**Task prompt**: According to the text on the cost of cyber insurance, by what percentage did average US ransom payments rise in 2021 compared to 2019?

**Document section**:

========================================

Today’s average cost of cyber cover is more than double what it was last year, however
Higher loss frequency and severity from ransomware have caused such an extreme supply-demand imbalance in the cyber insurance market that today’s average cost of cover is more than double what it was last year.
Publicly available data help to explain why this is the case, with the annualised number of global ransomware incidents up 235% in 2021 compared to 2019 and average US ransom payments rising by 370% over the same timeframe.
Having hit a peak in the second quarter of 2021, there was a moderation in the number of ransomware incidents towards the end of the year, with this trend continuing into early 2022.
Shay Simkin, Global Head of Cyber, Howden, commented: “Market conditions remain difficult, but two potential tailwinds may help companies and insurance carriers as this year progresses.
“The first is off the back of more favourable ransomware trends following underwriting and risk management actions taken in response to increased ransomware frequency and severity. Companies are more resilient to ransomware attacks today than they were this time last year.
“The second, the war in Ukraine, is a lot more unpredictable, but it appears the conflict has so far dampened cyber frequency further as both warring sides focus their efforts on conventional warfare.
“This could of course change in an instant – for example, a ceasefire, a large-scale cyber attack, pressure on Russia’s government to find new revenue streams as economic sanctions bite – but for now insurance claims are down compared to last year. All of which raise important questions around the prioritisation and efficacy of cyber operations during wartime.”
How these dynamics play out for the rest of 2022 will be instrumental in shaping the pricing environment. For the best part of a year, cyber has experienced the most extreme rate increases across the entire insurance market, as reflected by Howden’s real-time, global cyber insurance pricing index, which includes average year-on-year rate movements, dating back to 2014.
The last two full quarters saw average annualised increases in excess of 120%.
David Rees, executive director, Howden, added: “The last year has been characterised by price corrections, contracting capacity and restrictive terms – classic hard market territory.
”Whilst the value of cyber insurance continues to prevail for the vast majority of buyers, pricing is now approaching the limits of economic viability for some. Compounded increases from here are not sustainable, which, assisted by the more favourable claims environment that appears to be manifesting this year, is likely to moderate or even stabilise pricing. Improved insurer performance should also help attract new capacity into the market.”
The ingredients for a more mature cyber market are now in place. Hardened cyber defences have left companies less vulnerable to prolonged disruption in the event of an attack or breach, and the cost of cover is now more commensurate with loss costs.
Strong demand and the prospect of more capacity looks set to drive significant market growth over the medium term. If this is at a CAGR of 25%, as predicted, this would see gross written premiums exceed $25 billion by 2026.
The report forecasts that the US will remain the biggest market for cyber insurance, although Europe is expected to close the gap somewhat over the next few years.
Cyber continues to live up to its dynamic reputation. Just as companies and insurers have been adjusting to the new reality of ransomware, the war in Ukraine brings uncertain implications, both within and beyond the conflict zone.
The array of groups operating in the cyber battlefield complicates distinctions between state-sponsored attacks and those carried out by non-state actors.

========================================

**Provided data**:
# Surrogate-model predictions for materials that may not exist (not simulated directly)

Calculations on Zn replacing Hf in BaHf$_{2}$O$_{5}$ (No. 12) (at the chemical potential limit most favorable to the defect) with ML-r²SCAN with HSE06 band edges (remark: further charges may be stable) yield a formation energy with Fermi level in mid gap of 0.2 eV.

Calculations on Ga on Sn's site in MgSnSb2 (I-42d) (in the growth that favours it most) with ML-r²SCAN+rVV10 with HSE06 band edges (remark: further charges may be stable) yield a formation energy with Fermi level in mid gap of 0.2 eV.

Calculations on N on O's site in Sr6Y2Al4O15 (C2) (in the growth that favours it most) with ML-r²SCAN with HSE06 band edges (remark: further charges may be stable) yield a formation energy with Fermi level in mid gap of 1.6 eV.

With ML-r²SCAN+rVV10 with HSE06 band edges, we obtain for a Sn vacancy in Ce$_{2}$Si$_{3}$Sn$_{2}$Te$_{13}$S (No. 36) (at the chemical potential limit most favorable to the defect) (remark: further charges may be stable) a formation energy with Fermi level in mid gap of 1.0 eV.

Calculations on interstitial Al in NaInTe$_{2}$ (No. 122) with an ML model of the study of a defect (r²SCAN+rVV10, against HSE06's band edges) (remark: further charges may be stable) yield a defect's formation energy in mid-gap, under the growth that favours it of 1.8 eV.

With ML-r²SCAN+rVV10 with HSE06 band edges, we obtain for Si replacing Al in Ag$_{2}$Al$_{2}$Te$_{3}$Se (No. 5) (at the chemical potential limit most favorable to the defect) (remark: further charges may be stable) a formation energy with Fermi level in mid gap of 0.9 eV.

With ML-r²SCAN with HSE06 band edges, we obtain for Sn replacing Sb in CaLiSb (No. 62) (at the chemical potential limit most favorable to the defect) (remark: further charges may be stable) a formation energy with Fermi level in mid gap of 0.1 eV.

Calculations on an Al-on-In antisite in Ag$_{2}$InAlSe$_{4}$ (No. 82) (at the chemical potential limit most favorable to the defect) with ML-r²SCAN with HSE06 band edges (remark: further charges may be stable) yield a formation energy with Fermi level in mid gap of 0.0 eV.

With an ML model of the study of a defect (r²SCAN, against HSE06's band edges), we obtain for Te on I's site in Ca2AsI (R-3m) (remark: further charges may be stable) a defect's formation energy in mid-gap, under the growth that favours it of 0.0 eV.

With ML-r²SCAN+rVV10 with HSE06 band edges, we obtain for a Se vacancy in Ag$_{2}$HgSnSe$_{3}$S (No. 8) (at the chemical potential limit most favorable to the defect) (remark: further charges may be stable) a formation energy with Fermi level in mid gap of 1.3 eV.

Calculations on interstitial Mo in BeSiAs$_{2}$ (No. 122) with an ML model of the study of a defect (r²SCAN+rVV10, against HSE06's band edges) (remark: further charges may be stable) yield a defect's formation energy in mid-gap, under the growth that favours it of 4.1 eV.

With ML-r²SCAN with HSE06 band edges, we obtain for Ca vacancy in Ba2CaWO6 (Fm-3m) (in the growth that favours it most) (remark: further charges may be stable) a formation energy with Fermi level in mid gap of 0.7 eV.

Calculations on a Se-on-Sr antisite in Sr$_{2}$Se$_{3}$ (No. 15) (at the chemical potential limit most favorable to the defect) with ML-r²SCAN+rVV10 with HSE06 band edges (remark: further charges may be stable) yield a formation energy with Fermi level in mid gap of 1.2 eV.

With ML-r²SCAN+rVV10 with HSE06 band edges, we obtain for Fe replacing Sn in SnSe$_{2}$ (No. 164) (at the chemical potential limit most favorable to the defect) (remark: further charges may be stable) a formation energy with Fermi level in mid gap of 0.8 eV.

With ML-r²SCAN+rVV10 with HSE06 band edges, we obtain for F replacing Te in Bi$_{2}$Te$_{3}$ (No. 166) (at the chemical potential limit most favorable to the defect) (remark: further charges may be stable) a formation energy with Fermi level in mid gap of 0.9 eV.

Calculations on As replacing P in RuP$_{3}$ (No. 2) (at the chemical potential limit most favorable to the defect) with ML-r²SCAN with HSE06 band edges (remark: further charges may be stable) yield a formation energy with Fermi level in mid gap of 0.2 eV.

With an ML model of the study of a defect (r²SCAN+rVV10, against HSE06's band edges), we obtain for Sn replacing As in As$_{8}$Se$_{9}$ (No. 13) (remark: further charges may be stable) a defect's formation energy in mid-gap, under the growth that favours it of 0.6 eV.

With an ML model of the study of a defect (r²SCAN, against HSE06's band edges), we obtain for interstitial Cl in MgB7 (Imma) (remark: further charges may be stable) a defect's formation energy in mid-gap, under the growth that favours it of 4.9 eV.

With an ML model of the study of a defect (r²SCAN, against HSE06's band edges), we obtain for Si on V's site in MgV2O6 (C2/m) (remark: further charges may be stable) a defect's formation energy in mid-gap, under the growth that favours it of 2.2 eV.

With ML-r²SCAN with HSE06 band edges, we obtain for N replacing O in K$_{4}$SnO$_{4}$ (No. 2) (at the chemical potential limit most favorable to the defect) (remark: further charges may be stable) a formation energy with Fermi level in mid gap of 2.3 eV.

Calculations on C replacing Sb in Cs$_{6}$AlSb$_{3}$ (No. 194) (at the chemical potential limit most favorable to the defect) with ML-r²SCAN with HSE06 band edges (remark: further charges may be stable) yield a formation energy with Fermi level in mid gap of 3.7 eV.

With an ML model of the study of a defect (r²SCAN, against HSE06's band edges), we obtain for interstitial H in WS$_{3}$ (No. 14) (remark: further charges may be stable) a defect's formation energy in mid-gap, under the growth that favours it of 1.3 eV.

With ML-r²SCAN+rVV10 with HSE06 band edges, we obtain for Sn on Ge's site in Sr2GeSnSb4 (I-4) (in the growth that favours it most) (remark: further charges may be stable) a formation energy with Fermi level in mid gap of 0.1 eV.

Calculations on a S vacancy in CdAl$_{4}$As$_{4}$S (No. 160) (at the chemical potential limit most favorable to the defect) with ML-r²SCAN with HSE06 band edges (remark: further charges may be stable) yield a formation energy with Fermi level in mid gap of 1.2 eV.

========================================

**Reply to the task**: 370%